— Exercise description —
Using the entries below, show all lines with the string "uniaxial".

Source information section start

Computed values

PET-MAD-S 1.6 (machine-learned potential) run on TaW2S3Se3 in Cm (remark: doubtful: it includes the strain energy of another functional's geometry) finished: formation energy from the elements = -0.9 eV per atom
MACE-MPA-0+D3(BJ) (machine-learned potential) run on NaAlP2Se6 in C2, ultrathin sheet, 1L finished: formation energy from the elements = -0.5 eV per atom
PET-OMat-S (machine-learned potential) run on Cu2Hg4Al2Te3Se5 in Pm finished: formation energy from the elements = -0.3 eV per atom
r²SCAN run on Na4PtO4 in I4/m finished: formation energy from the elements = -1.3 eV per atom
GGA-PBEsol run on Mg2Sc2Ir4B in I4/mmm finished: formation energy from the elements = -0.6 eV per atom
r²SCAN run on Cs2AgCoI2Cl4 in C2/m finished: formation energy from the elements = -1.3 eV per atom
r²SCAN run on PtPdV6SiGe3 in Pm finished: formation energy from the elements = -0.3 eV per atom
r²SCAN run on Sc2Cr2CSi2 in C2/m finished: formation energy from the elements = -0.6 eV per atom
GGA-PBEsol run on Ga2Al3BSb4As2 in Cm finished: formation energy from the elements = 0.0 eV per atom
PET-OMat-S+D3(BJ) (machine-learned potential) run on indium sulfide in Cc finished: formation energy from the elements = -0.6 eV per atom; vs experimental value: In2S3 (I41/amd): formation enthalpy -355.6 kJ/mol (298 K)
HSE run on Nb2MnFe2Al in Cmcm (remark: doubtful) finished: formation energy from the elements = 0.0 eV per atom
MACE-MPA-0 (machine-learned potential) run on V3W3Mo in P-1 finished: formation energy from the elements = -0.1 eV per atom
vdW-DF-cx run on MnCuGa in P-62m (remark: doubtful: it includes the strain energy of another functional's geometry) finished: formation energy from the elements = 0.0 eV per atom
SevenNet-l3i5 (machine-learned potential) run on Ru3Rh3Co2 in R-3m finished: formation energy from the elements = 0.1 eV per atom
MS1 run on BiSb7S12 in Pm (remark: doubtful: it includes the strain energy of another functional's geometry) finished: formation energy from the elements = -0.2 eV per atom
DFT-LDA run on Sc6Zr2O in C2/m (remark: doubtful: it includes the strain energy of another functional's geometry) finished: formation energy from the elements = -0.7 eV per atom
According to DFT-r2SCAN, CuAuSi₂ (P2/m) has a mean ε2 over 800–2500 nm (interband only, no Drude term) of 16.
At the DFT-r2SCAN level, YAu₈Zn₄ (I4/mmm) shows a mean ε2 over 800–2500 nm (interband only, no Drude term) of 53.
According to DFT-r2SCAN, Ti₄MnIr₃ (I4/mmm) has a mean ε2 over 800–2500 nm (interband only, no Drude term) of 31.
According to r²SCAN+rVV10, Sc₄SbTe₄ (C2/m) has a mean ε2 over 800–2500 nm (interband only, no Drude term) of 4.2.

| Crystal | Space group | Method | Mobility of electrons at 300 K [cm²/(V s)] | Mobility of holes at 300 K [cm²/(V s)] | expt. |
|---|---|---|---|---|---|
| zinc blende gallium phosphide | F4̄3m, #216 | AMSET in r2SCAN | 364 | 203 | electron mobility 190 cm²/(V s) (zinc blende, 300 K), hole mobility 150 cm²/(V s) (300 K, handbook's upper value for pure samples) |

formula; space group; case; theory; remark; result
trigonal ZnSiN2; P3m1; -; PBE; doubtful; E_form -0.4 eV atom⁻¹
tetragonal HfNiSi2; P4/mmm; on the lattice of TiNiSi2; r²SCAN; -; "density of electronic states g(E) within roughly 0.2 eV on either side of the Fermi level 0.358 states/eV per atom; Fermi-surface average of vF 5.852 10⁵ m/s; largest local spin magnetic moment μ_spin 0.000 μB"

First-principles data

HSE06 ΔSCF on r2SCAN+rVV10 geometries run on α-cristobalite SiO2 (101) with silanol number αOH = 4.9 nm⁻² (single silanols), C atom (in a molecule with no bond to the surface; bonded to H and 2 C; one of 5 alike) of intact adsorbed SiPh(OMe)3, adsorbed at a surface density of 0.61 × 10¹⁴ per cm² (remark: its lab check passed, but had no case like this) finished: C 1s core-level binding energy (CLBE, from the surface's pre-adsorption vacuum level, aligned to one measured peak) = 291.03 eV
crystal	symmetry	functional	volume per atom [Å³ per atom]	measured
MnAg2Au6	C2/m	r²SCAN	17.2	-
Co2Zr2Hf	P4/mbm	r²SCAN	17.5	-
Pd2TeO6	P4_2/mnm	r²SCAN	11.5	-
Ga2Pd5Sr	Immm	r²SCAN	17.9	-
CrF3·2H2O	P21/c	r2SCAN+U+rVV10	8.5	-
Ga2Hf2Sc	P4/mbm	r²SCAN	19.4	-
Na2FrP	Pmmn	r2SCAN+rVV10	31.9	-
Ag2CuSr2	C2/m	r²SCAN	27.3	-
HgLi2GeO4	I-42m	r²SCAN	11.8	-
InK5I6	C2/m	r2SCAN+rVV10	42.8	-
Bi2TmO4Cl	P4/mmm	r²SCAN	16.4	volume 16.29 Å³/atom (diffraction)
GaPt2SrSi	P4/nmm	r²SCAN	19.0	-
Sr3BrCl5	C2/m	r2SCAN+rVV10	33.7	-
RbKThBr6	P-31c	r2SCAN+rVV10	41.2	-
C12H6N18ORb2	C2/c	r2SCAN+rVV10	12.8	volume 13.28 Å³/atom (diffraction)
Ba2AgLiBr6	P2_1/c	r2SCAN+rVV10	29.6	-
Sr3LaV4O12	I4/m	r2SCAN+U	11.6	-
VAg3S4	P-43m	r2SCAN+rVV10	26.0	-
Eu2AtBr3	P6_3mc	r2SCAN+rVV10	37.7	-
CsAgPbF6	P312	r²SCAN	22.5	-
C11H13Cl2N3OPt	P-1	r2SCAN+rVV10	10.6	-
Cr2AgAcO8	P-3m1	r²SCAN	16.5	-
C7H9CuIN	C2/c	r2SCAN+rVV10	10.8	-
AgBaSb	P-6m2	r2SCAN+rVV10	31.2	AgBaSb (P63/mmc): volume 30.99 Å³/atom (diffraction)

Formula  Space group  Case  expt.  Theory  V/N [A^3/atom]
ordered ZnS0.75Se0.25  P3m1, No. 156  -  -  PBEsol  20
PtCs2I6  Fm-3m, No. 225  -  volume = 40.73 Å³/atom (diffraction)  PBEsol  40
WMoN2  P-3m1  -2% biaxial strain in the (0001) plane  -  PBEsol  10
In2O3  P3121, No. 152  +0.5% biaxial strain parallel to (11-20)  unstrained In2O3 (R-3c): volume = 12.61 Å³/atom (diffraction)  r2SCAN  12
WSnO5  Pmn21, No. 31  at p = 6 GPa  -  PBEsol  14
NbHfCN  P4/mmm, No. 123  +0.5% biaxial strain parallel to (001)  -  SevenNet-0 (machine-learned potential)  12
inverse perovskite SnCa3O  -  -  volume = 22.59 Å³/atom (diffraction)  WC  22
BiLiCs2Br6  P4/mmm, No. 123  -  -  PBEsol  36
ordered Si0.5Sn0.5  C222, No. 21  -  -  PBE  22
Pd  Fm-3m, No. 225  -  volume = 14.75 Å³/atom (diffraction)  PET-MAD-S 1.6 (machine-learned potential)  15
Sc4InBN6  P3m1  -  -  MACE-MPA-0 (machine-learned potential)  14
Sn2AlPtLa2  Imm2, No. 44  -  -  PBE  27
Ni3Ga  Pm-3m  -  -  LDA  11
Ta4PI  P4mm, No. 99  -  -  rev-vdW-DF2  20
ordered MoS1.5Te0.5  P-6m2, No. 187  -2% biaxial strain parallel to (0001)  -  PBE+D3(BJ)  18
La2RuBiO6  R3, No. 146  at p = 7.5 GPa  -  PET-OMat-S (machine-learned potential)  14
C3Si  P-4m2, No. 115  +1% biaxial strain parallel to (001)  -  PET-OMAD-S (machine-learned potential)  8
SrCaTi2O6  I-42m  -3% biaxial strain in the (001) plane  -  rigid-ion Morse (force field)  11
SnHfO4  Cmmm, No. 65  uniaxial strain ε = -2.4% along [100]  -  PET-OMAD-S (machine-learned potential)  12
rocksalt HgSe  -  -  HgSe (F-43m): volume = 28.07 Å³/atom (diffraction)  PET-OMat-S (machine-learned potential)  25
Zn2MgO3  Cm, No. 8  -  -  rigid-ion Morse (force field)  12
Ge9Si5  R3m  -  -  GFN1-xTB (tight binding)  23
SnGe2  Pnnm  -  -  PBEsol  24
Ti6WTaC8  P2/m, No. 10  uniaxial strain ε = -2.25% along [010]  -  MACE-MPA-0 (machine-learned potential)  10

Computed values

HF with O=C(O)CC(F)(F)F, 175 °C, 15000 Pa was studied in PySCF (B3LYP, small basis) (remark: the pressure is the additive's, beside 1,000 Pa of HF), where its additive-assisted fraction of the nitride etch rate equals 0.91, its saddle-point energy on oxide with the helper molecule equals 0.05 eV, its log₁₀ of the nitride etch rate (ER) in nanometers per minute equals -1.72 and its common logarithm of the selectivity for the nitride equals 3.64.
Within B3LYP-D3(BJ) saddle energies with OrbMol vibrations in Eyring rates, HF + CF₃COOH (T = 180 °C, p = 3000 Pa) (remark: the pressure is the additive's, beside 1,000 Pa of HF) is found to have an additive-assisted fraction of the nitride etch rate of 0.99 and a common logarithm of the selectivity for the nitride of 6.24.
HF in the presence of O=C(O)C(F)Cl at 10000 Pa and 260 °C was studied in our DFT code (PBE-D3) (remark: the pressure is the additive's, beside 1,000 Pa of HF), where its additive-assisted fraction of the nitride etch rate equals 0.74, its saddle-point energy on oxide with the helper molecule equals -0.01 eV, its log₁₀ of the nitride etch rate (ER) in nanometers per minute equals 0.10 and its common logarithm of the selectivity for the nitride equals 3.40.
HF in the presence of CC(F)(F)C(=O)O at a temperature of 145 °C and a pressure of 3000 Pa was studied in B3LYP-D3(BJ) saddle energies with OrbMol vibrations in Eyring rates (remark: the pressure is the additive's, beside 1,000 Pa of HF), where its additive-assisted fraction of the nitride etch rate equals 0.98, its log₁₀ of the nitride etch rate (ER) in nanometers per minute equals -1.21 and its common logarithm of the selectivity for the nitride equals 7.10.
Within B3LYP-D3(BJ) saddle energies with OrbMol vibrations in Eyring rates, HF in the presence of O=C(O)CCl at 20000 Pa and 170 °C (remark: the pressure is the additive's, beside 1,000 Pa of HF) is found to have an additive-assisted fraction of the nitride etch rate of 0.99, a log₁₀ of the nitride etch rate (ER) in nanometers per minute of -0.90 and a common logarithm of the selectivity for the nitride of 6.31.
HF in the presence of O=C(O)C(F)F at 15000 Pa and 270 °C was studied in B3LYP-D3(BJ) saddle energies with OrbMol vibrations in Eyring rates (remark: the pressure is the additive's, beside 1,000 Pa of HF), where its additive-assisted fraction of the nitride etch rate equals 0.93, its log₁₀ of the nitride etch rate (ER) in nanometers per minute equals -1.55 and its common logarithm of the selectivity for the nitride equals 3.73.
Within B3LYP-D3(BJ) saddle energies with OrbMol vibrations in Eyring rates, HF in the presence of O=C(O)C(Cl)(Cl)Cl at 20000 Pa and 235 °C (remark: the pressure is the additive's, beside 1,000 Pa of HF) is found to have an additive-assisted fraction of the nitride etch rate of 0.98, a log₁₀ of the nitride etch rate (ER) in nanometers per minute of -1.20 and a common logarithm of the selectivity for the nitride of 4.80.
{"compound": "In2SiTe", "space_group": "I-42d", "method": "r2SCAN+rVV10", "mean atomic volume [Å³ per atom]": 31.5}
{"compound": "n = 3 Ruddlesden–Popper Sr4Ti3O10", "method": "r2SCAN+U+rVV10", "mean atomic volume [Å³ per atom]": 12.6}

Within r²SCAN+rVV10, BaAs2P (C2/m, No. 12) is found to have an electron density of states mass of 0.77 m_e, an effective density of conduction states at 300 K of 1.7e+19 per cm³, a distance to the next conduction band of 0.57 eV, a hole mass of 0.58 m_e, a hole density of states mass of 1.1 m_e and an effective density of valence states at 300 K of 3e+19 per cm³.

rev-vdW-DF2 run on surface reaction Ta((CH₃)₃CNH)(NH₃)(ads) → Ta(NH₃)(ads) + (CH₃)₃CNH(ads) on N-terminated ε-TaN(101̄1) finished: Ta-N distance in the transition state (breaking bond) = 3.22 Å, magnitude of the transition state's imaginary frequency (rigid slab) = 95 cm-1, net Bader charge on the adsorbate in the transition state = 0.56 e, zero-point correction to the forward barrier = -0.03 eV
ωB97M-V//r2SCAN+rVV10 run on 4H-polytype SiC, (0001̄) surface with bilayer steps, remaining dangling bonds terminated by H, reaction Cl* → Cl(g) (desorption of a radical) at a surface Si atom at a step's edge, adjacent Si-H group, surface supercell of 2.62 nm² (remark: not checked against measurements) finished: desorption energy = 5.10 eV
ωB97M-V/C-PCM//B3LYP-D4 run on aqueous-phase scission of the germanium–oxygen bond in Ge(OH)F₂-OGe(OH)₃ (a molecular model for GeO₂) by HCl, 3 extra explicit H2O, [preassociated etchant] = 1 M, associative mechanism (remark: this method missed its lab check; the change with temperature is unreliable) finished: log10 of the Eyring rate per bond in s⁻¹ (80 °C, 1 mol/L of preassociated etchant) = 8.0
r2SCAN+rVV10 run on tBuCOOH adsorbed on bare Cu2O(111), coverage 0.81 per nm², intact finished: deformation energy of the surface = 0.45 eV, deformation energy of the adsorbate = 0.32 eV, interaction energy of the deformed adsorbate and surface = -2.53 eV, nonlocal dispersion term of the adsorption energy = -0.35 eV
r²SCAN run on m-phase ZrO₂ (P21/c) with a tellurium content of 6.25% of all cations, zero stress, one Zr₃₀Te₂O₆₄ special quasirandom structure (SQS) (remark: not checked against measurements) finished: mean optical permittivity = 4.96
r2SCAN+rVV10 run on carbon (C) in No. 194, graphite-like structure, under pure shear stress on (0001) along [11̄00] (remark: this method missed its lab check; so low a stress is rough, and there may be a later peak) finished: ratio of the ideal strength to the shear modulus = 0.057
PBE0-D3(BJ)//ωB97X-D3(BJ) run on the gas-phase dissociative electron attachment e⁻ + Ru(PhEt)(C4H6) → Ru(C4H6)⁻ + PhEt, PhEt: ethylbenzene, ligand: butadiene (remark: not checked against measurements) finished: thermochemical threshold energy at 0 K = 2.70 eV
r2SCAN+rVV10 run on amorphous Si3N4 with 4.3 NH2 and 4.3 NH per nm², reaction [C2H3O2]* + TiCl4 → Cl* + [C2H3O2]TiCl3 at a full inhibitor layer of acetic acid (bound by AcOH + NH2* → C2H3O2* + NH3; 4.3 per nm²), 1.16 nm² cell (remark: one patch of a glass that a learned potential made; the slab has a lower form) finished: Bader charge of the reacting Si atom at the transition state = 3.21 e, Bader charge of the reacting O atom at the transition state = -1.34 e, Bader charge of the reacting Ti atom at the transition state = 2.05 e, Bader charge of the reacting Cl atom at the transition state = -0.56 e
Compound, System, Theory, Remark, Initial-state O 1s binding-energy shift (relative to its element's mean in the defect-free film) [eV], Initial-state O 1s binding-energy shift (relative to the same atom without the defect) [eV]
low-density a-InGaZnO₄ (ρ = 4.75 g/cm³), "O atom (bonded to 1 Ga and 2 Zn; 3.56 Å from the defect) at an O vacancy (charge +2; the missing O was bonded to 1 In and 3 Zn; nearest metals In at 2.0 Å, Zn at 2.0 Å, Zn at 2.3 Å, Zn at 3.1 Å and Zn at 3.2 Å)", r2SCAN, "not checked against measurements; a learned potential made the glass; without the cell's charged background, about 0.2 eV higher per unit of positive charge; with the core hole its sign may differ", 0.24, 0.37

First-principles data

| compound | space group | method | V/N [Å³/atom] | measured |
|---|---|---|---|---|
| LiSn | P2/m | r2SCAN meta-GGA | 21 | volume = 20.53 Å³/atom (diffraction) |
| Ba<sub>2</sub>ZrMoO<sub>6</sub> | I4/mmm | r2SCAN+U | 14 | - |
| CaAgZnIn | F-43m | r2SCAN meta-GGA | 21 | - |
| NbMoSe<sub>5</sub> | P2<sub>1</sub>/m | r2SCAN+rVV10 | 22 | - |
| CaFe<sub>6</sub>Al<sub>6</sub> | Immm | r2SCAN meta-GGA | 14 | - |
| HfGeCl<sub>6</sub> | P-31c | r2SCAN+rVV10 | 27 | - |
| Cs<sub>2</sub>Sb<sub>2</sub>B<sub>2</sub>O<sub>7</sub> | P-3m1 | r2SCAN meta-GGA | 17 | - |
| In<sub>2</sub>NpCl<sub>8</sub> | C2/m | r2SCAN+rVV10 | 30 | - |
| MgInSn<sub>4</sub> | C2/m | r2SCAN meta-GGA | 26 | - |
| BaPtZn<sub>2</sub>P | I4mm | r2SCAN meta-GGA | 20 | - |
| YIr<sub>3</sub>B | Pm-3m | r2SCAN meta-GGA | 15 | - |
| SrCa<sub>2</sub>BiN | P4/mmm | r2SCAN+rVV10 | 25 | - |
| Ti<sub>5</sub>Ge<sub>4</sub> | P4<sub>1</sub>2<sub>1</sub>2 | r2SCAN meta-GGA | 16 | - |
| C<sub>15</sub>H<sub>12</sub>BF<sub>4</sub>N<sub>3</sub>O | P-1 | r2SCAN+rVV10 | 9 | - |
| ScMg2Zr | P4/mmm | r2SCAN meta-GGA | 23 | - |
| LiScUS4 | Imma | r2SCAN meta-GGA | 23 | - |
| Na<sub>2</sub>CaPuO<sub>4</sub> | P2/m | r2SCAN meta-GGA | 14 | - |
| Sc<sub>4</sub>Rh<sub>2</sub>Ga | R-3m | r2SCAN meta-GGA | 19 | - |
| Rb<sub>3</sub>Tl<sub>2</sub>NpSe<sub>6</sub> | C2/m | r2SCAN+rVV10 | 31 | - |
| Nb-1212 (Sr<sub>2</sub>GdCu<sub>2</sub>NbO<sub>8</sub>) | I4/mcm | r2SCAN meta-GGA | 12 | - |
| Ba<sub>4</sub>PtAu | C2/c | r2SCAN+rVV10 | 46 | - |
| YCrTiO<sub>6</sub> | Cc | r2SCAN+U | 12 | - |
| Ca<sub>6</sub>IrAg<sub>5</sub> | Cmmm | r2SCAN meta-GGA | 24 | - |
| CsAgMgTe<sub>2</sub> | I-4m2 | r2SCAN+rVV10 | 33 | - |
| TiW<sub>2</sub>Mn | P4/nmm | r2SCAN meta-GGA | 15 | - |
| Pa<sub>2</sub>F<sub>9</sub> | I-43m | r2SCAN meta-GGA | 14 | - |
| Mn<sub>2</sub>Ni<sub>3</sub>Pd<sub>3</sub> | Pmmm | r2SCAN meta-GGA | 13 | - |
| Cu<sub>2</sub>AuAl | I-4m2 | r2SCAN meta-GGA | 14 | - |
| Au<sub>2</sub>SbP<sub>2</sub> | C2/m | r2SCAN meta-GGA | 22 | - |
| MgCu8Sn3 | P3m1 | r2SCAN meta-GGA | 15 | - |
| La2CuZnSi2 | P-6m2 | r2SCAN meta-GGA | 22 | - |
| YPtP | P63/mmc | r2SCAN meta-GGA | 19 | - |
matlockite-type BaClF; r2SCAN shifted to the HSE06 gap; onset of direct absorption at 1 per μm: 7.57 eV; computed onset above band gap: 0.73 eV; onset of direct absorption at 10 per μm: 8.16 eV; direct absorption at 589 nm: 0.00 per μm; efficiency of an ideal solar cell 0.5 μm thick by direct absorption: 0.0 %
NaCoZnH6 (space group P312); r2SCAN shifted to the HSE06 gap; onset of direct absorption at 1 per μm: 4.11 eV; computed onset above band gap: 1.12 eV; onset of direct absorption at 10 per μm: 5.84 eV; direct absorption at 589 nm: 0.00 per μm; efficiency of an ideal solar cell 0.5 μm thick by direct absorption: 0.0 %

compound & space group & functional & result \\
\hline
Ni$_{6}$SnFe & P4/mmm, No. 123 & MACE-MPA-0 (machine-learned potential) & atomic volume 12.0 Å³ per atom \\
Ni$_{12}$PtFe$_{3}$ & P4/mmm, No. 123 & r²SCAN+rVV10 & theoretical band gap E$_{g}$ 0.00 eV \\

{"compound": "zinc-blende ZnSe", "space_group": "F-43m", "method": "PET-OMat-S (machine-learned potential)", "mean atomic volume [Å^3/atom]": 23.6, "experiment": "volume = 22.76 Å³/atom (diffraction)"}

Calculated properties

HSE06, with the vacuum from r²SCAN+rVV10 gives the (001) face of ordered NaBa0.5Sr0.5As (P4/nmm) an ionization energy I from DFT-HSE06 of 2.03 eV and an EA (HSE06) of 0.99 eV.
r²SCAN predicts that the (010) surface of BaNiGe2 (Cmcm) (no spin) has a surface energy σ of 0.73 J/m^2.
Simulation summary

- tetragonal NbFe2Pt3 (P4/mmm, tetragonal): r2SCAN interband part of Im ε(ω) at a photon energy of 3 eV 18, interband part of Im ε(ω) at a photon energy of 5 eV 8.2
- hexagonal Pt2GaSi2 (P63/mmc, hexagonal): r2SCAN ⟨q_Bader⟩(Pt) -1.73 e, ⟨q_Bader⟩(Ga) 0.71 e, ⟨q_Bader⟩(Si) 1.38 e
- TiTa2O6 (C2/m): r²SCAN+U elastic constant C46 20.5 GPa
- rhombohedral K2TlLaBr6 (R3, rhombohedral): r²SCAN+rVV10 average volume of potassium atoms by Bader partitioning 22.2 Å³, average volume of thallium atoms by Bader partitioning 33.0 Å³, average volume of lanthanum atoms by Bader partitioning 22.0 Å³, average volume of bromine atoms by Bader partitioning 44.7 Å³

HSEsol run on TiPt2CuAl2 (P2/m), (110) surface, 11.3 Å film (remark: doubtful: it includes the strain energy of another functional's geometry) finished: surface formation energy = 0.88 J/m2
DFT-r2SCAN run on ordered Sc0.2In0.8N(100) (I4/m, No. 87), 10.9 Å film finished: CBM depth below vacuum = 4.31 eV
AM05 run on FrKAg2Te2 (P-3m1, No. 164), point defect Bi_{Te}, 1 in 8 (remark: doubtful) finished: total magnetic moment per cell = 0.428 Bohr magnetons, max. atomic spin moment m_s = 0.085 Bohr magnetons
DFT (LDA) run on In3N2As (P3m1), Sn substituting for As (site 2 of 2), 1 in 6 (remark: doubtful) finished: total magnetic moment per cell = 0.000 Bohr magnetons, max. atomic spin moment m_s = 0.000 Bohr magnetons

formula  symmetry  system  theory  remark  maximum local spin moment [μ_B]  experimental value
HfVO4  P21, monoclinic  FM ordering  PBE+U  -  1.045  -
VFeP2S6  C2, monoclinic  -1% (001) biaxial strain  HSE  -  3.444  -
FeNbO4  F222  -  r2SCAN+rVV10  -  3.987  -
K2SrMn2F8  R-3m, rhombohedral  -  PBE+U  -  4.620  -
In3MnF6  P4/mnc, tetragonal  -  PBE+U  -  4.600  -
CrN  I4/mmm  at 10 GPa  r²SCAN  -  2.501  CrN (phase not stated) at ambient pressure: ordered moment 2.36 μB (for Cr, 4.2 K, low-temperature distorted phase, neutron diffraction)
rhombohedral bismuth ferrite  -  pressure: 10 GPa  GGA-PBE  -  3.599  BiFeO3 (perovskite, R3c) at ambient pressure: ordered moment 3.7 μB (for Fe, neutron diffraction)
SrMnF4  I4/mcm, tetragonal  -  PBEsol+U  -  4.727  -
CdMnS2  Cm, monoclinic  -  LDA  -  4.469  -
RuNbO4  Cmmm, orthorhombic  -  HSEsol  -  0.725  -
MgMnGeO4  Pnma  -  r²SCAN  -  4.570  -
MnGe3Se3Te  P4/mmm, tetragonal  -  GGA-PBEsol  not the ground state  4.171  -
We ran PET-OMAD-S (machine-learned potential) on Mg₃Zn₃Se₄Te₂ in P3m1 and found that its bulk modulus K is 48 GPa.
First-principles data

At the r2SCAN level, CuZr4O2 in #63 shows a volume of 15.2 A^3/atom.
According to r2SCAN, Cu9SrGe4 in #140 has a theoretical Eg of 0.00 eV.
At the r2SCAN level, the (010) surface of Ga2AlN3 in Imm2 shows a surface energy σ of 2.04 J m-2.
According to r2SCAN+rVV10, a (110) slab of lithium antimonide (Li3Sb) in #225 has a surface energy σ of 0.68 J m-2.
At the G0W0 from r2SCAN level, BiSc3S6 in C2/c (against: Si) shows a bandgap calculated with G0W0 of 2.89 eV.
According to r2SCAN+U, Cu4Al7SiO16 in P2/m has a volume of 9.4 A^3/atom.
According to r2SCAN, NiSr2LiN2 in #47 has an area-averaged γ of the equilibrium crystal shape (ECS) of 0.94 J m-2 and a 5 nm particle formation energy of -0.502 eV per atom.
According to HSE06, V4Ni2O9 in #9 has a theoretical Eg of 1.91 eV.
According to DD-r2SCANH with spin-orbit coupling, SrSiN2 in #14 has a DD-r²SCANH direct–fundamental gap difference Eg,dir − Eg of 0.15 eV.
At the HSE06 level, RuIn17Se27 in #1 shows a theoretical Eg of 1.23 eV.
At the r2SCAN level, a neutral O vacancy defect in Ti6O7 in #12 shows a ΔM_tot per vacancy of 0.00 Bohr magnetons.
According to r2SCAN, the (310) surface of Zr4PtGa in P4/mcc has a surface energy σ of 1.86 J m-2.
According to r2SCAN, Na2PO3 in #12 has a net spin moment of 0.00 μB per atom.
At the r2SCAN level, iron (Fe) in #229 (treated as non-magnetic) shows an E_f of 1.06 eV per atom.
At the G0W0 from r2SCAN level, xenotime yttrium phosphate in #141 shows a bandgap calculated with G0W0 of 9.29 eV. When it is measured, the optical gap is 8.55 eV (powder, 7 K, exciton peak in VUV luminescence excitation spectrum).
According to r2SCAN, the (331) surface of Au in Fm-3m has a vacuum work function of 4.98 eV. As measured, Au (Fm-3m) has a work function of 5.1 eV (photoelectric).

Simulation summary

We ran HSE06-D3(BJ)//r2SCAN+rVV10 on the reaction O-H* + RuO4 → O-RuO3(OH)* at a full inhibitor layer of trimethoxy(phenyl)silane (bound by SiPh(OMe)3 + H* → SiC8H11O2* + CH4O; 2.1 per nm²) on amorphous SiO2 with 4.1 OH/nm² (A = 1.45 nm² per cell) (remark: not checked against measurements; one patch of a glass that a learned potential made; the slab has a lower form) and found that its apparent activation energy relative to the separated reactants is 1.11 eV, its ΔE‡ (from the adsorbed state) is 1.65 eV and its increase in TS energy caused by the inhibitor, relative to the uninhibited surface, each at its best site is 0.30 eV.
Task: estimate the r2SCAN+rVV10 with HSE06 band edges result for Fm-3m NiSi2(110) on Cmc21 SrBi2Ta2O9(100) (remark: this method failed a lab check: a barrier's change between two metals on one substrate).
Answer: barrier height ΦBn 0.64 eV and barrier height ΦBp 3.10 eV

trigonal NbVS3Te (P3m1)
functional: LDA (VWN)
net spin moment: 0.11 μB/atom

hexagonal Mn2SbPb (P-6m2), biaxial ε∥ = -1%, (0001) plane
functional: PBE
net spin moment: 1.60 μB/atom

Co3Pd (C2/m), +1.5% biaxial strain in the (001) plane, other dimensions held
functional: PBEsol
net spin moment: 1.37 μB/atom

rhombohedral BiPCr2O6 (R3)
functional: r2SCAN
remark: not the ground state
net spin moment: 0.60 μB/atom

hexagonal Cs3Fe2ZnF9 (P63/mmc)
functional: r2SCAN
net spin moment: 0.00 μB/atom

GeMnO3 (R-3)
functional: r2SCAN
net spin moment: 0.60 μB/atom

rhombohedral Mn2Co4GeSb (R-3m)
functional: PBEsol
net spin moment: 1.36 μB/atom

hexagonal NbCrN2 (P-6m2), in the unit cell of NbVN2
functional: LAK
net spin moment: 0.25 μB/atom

Source information section end

— Response —
SnHfO4  Cmmm, No. 65  uniaxial strain ε = -2.4% along [100]  -  PET-OMAD-S (machine-learned potential)  12
Ti6WTaC8  P2/m, No. 10  uniaxial strain ε = -2.25% along [010]  -  MACE-MPA-0 (machine-learned potential)  10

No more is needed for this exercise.